AIM OF THE TASK:
Keep to one stretch of the data below, the lines from the one with "H 3.946 10.881 14.691" up to and including the one with "H 7.722 3.507 16.992", and return that stretch exactly.

Collected data:
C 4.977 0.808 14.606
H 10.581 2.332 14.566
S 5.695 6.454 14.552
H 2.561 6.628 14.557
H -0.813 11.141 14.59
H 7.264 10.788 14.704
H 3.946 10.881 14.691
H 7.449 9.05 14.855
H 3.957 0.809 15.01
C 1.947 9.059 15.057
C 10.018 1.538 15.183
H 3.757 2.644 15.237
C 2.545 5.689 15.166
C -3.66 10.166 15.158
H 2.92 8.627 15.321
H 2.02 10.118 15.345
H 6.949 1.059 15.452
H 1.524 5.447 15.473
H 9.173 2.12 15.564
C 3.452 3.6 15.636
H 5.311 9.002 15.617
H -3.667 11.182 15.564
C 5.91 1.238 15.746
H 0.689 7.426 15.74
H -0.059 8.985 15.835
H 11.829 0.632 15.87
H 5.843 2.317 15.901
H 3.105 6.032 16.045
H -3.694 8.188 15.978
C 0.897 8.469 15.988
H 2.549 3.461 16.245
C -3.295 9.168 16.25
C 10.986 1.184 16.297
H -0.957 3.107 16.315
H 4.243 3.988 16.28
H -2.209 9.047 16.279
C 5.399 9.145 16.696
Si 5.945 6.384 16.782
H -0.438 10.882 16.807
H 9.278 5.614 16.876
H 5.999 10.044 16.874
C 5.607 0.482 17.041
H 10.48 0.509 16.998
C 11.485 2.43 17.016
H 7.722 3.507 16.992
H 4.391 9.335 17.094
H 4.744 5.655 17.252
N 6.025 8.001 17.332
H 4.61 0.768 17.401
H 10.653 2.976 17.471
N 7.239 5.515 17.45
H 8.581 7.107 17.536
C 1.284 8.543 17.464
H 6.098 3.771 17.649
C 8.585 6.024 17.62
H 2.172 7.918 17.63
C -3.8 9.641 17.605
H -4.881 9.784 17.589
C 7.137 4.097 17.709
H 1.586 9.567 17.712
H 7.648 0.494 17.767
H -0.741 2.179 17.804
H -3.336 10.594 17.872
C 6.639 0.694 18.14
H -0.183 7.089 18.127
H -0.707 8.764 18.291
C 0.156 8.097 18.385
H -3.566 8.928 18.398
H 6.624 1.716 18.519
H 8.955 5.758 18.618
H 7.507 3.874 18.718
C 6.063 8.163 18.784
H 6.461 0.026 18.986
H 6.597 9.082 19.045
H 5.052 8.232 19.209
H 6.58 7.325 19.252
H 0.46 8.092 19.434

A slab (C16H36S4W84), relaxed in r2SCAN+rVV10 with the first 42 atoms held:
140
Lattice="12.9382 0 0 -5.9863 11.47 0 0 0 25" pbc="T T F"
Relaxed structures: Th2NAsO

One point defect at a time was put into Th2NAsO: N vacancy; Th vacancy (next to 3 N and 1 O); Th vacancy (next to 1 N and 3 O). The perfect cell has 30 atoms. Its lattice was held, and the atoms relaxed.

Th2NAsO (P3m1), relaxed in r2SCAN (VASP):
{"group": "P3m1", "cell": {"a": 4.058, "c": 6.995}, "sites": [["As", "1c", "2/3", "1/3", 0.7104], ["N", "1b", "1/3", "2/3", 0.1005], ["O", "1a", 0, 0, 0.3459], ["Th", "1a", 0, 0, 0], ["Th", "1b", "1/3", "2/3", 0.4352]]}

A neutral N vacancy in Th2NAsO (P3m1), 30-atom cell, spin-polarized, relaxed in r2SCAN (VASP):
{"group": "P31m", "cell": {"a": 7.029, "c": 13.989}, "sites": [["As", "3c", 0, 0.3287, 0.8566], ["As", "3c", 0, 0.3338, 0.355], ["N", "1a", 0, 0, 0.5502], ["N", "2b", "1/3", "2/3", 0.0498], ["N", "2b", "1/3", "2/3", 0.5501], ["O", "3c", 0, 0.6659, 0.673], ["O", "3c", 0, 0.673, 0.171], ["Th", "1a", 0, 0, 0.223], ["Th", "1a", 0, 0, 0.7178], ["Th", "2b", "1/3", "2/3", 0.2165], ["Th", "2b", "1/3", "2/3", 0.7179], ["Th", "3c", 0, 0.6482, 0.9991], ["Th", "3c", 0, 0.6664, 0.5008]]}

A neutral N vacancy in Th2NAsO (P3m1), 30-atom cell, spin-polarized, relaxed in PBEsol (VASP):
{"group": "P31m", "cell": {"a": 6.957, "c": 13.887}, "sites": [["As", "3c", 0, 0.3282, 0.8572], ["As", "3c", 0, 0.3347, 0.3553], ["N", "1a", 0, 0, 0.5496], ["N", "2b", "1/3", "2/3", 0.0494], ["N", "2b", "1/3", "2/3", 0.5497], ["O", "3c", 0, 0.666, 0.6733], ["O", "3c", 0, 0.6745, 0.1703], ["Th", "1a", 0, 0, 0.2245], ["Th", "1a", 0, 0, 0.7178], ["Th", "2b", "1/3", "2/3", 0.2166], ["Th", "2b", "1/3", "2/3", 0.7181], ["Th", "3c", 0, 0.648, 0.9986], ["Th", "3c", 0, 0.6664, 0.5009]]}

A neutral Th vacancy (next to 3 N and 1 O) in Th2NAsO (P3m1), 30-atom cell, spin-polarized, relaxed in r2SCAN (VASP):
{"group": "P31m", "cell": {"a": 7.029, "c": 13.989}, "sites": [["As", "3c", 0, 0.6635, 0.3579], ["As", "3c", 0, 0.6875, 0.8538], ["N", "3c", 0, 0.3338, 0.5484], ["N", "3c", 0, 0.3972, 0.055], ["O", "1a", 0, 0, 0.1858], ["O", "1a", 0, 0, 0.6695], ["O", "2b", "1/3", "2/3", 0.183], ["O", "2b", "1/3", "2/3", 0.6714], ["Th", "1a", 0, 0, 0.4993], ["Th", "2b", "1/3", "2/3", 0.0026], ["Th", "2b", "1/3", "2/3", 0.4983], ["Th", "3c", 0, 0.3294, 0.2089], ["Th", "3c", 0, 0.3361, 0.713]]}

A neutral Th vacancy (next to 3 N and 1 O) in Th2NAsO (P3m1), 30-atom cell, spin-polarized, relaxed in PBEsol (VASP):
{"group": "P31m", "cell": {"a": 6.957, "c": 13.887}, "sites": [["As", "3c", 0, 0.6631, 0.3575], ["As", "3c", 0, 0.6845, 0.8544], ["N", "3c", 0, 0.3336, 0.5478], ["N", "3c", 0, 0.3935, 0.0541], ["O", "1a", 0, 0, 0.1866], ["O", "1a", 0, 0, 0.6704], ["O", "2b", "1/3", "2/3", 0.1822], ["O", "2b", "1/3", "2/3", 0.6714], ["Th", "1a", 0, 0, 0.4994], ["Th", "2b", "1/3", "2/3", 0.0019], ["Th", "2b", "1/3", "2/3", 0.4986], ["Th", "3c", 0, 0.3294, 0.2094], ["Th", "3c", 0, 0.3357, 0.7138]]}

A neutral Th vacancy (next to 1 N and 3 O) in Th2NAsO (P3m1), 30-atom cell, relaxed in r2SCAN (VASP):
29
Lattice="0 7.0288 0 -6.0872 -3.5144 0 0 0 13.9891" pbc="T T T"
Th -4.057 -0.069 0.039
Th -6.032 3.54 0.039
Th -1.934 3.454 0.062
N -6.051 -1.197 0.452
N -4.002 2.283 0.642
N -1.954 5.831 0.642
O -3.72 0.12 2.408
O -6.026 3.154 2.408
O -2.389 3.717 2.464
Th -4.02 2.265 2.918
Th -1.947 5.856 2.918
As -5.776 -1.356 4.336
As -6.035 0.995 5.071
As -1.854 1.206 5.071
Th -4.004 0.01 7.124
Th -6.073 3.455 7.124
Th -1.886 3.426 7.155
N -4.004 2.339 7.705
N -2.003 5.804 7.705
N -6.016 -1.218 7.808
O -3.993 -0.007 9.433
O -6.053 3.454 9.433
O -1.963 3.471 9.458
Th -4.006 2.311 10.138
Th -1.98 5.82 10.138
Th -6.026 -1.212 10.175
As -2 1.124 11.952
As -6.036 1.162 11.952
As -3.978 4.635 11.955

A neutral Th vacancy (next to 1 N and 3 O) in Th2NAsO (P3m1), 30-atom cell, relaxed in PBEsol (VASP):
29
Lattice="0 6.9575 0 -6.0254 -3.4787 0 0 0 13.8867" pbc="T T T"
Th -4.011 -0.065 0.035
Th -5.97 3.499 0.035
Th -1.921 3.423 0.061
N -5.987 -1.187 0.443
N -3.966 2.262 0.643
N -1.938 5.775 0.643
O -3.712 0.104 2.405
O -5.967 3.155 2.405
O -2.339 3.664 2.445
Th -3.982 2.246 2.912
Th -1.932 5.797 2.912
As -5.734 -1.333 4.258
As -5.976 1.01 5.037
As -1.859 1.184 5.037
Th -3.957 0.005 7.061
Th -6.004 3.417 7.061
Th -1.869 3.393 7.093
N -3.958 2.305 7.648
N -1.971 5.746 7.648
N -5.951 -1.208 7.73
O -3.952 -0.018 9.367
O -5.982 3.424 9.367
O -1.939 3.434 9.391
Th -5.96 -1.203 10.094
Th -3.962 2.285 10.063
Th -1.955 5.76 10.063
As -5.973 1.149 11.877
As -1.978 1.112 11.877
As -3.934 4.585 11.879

RESULT BELOW:
H 3.946 10.881 14.691
H 7.449 9.05 14.855
H 3.957 0.809 15.01
C 1.947 9.059 15.057
C 10.018 1.538 15.183
H 3.757 2.644 15.237
C 2.545 5.689 15.166
C -3.66 10.166 15.158
H 2.92 8.627 15.321
H 2.02 10.118 15.345
H 6.949 1.059 15.452
H 1.524 5.447 15.473
H 9.173 2.12 15.564
C 3.452 3.6 15.636
H 5.311 9.002 15.617
H -3.667 11.182 15.564
C 5.91 1.238 15.746
H 0.689 7.426 15.74
H -0.059 8.985 15.835
H 11.829 0.632 15.87
H 5.843 2.317 15.901
H 3.105 6.032 16.045
H -3.694 8.188 15.978
C 0.897 8.469 15.988
H 2.549 3.461 16.245
C -3.295 9.168 16.25
C 10.986 1.184 16.297
H -0.957 3.107 16.315
H 4.243 3.988 16.28
H -2.209 9.047 16.279
C 5.399 9.145 16.696
Si 5.945 6.384 16.782
H -0.438 10.882 16.807
H 9.278 5.614 16.876
H 5.999 10.044 16.874
C 5.607 0.482 17.041
H 10.48 0.509 16.998
C 11.485 2.43 17.016
H 7.722 3.507 16.992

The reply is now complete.